Since first being built on in the mid nineteenth century South Kilburn was notorious for its flood risk to homes and this kept the area unpopular with new houses being difficult to sell and poverty  concentrated there. This memory of urban trauma inspired progressive architects and planners post World War 2 to protect and transform this flood risk and literally bad land by building a new public owned estate of housing for 6,000 people, with social and health infrastructure set in an impressive recreational parkland of public owned flood defences where flood water could stand, pool and be absorbed by woodland environments naturally- a major London success much celebrated at that time.

 

The protection/ sustainability long-term problem for this massive public investment however was that all public owned estate community new diverse specific land uses were and remain unregistered at the UK Land Registry and later 1970's phase built large panel blocks were unmortgageable as they had catastrophic build defects baked-in.

 

From year 2010 the South Kilburn Growth Area with its green parkland public flood defences total removal policies and resultant ever increased flood risk being manufactured, led to a deal being struck with Westminster.

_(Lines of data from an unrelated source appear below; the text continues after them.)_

H 7.058 1.227 16.506
H 2.44 2.794 16.483
H 7.86 2.795 16.483
H -1.072 5.532 16.505
H 4.349 5.532 16.506
H -0.269 7.099 16.482
H 5.152 7.099 16.482
H 1.638 9.836 16.506
H 7.058 9.836 16.506
H 2.441 11.404 16.483
H 7.862 11.403 16.482
H 0.71 2.708 16.568
H 6.131 2.708 16.568
H 3.422 7.013 16.568
H 8.843 7.013 16.568
H 0.711 11.318 16.568
H 6.132 11.318 16.568
C 4.266 0.971 16.677
C 9.687 0.971 16.677
C 1.557 5.276 16.677
C 6.978 5.276 16.678
C -1.154 9.581 16.677
C 4.267 9.58 16.677
H -0.234 9.055 16.95
H 5.188 9.055 16.95
H 3.429 0.344 17.004
H 8.85 0.344 17.003
H 5.187 0.445 16.951
H 10.608 0.445 16.95
H 0.72 4.649 17.005
H 6.141 4.649 17.005
H 2.478 4.751 16.95
H 7.899 4.751 16.95
H 3.43 8.954 17.004
H 8.851 8.954 17.003
H 4.227 1.882 17.296
H 9.648 1.882 17.296
H 1.518 6.188 17.296
H 6.939 6.188 17.296
H -1.193 10.492 17.295
H 4.229 10.492 17.296

A slab (Al66C18H54Ti18), relaxed in rev-vdW-DF2 with the first 48 atoms held:
156
Lattice="10.842 0 0 -2.7105 12.9145 0 0 0 25" pbc="T T F"
Al 1.355 2.152 6
Al 4.066 2.152 6
Al 6.776 2.152 6
Al 9.487 2.152 6
Al -1.355 6.457 6
Al 1.355 6.457 6
Al 4.066 6.457 6
Al 6.776 6.457 6
Al -1.355 10.762 6
Al 1.355 10.762 6
Al 4.066 10.762 6
Al 6.776 10.762 6
Al 0 0 7.355
Ti 2.711 0 7.355
Al 5.421 0 7.355
Ti 8.132 0 7.355
Ti 0 4.305 7.355
Al 2.71 4.305 7.355
Ti 5.421 4.305 7.355
Al 8.132 4.305 7.355
Al 0 8.61 7.355
Ti 2.711 8.61 7.355
Al 5.421 8.61 7.355
Ti 8.131 8.61 7.355
Al 1.355 2.152 8.71
Al 4.066 2.152 8.71
Al 6.776 2.152 8.71
Al 9.487 2.152 8.71
Al -1.355 6.457 8.71
Al 1.355 6.457 8.71
Al 4.066 6.457 8.71
Al 6.776 6.457 8.71
Al -1.355 10.762 8.71
Al 1.355 10.762 8.71
Al 4.066 10.762 8.71
Al 6.776 10.762 8.71
Ti 0 0 10.066
Al 2.711 0 10.066
Ti 5.421 0 10.066
Al 8.132 0 10.066
Al 0 4.305 10.066
Ti 2.71 4.305 10.066
Al 5.421 4.305 10.066
Ti 8.132 4.305 10.066
Ti 0 8.61 10.066
Al 2.711 8.61 10.066
Ti 5.421 8.61 10.066
Al 8.131 8.61 10.066
Al 9.469 2.135 11.442
Al 1.388 2.165 11.43
Al 4.058 2.169 11.446
Al 6.769 2.162 11.419
Al -1.34 6.495 11.431
Al 1.347 6.484 11.449
Al 4.082 6.49 11.416
Al 1.346 10.792 11.438
Al 6.767 10.761 11.422
Al 6.762 6.496 11.459
Al -1.364 10.776 11.486
Al 4.04 10.767 11.466
Ti 5.487 4.317 12.697
Ti 2.714 0.015 12.76
Al 10.822 0.002 12.765
Al 5.358 0.161 12.836
Ti 0.061 4.285 12.751
Al 2.725 4.518 12.759
Al 8.101 4.559 12.771
Ti 2.734 8.581 12.752
Ti 8.168 8.582 12.752
Al -0.025 8.782 12.805
Al 5.396 8.774 12.801
Ti 5.439 12.851 12.761
H 5.014 2.83 13.909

The then City of Westminster Plan highlighted the South Kilburn Growth Area policy as being a major risk to its residents. 

 

So, to protect Maida Vale/ North Westminster in 2015 a £17.5 million flood defence mitigation scheme was built by Thames Water in the form of two large underground rivers flood sewage storage reservoirs sited within North Westminster. However, July 2021, one month’s worth of rain fell in one hour and the River Westbourne and its tributaries sewage waters rose above ground on to streets and flowed into ever reduced flood protections South Kilburn and then horror on into £17.5 million extra flood protection designed North Westminster homes as well! South Kilburn is become a sinking sink and is now proof positive that rivers sewage flood risk, crisis impact and misery can't be neatly corporate zoned in by design anymore.

 

Government responsibility finally has to be taken and the River Westbourne and its tributaries need to be recognised as existing acknowledged as a real problem again for politicians, public servants, shell company freeholders and developers. Often already off-shored and hard to trace new owners of South Kilburn enclosures/ towers built on former public owned flood defences already will certainly not accept responsibility for the massive costs involved in totally predictable and accelerating future major flood incidents. After all the Environment Agency ‘disappeared’ the River Westbourne and its tributaries in South Kilburn, so that is the current 'live' get out of jail free card/loophole still in place legally for South Kilburn developers. Instead help-to-buy and affordable rent families will have to pay government backed massive repairs loans and forced to pay increased charges. The parallels here with the ongoing inflammable building materials crisis facing leaseholders and tenants since the Grenfell fire disaster are remarkable - a predatory political forward strategy of government by debt in South Kilburn tall building zone? Build back inflammable, build back no health and social wellbeing infrastructure to be retained and build back wetter!

 

Granville New Homes was built on Granville Road Public Open Space which was designed  as a major South Kilburn flood defence and Higgins are building at Chippenham Gardens in 2021, taking part of another flood fence open space.

 

The positive news October 2021 is that half of South Kilburn’s public owned green flood defences still exist and function (hence not all of South Kilburn was flooded), even though in parallel they are also Brent 'site allocations' in the unsound as proposed Brent Local Plan towards 2041 (where flood defences are all to be denied and total destroyed). Strong legal protection of the remaining flood defence system for South Kilburn is still possible, while flood defences already market destroyed can and should be urgently restored to raise flood protection back to where it was back in year 2000 as the humane bare minimum. What is the massive Community Infrastructure Levy already raised inside South Kilburn from private developers for if not also to reduce rather than grow multiple deprivations for people living in this zoned experiment in mega population density?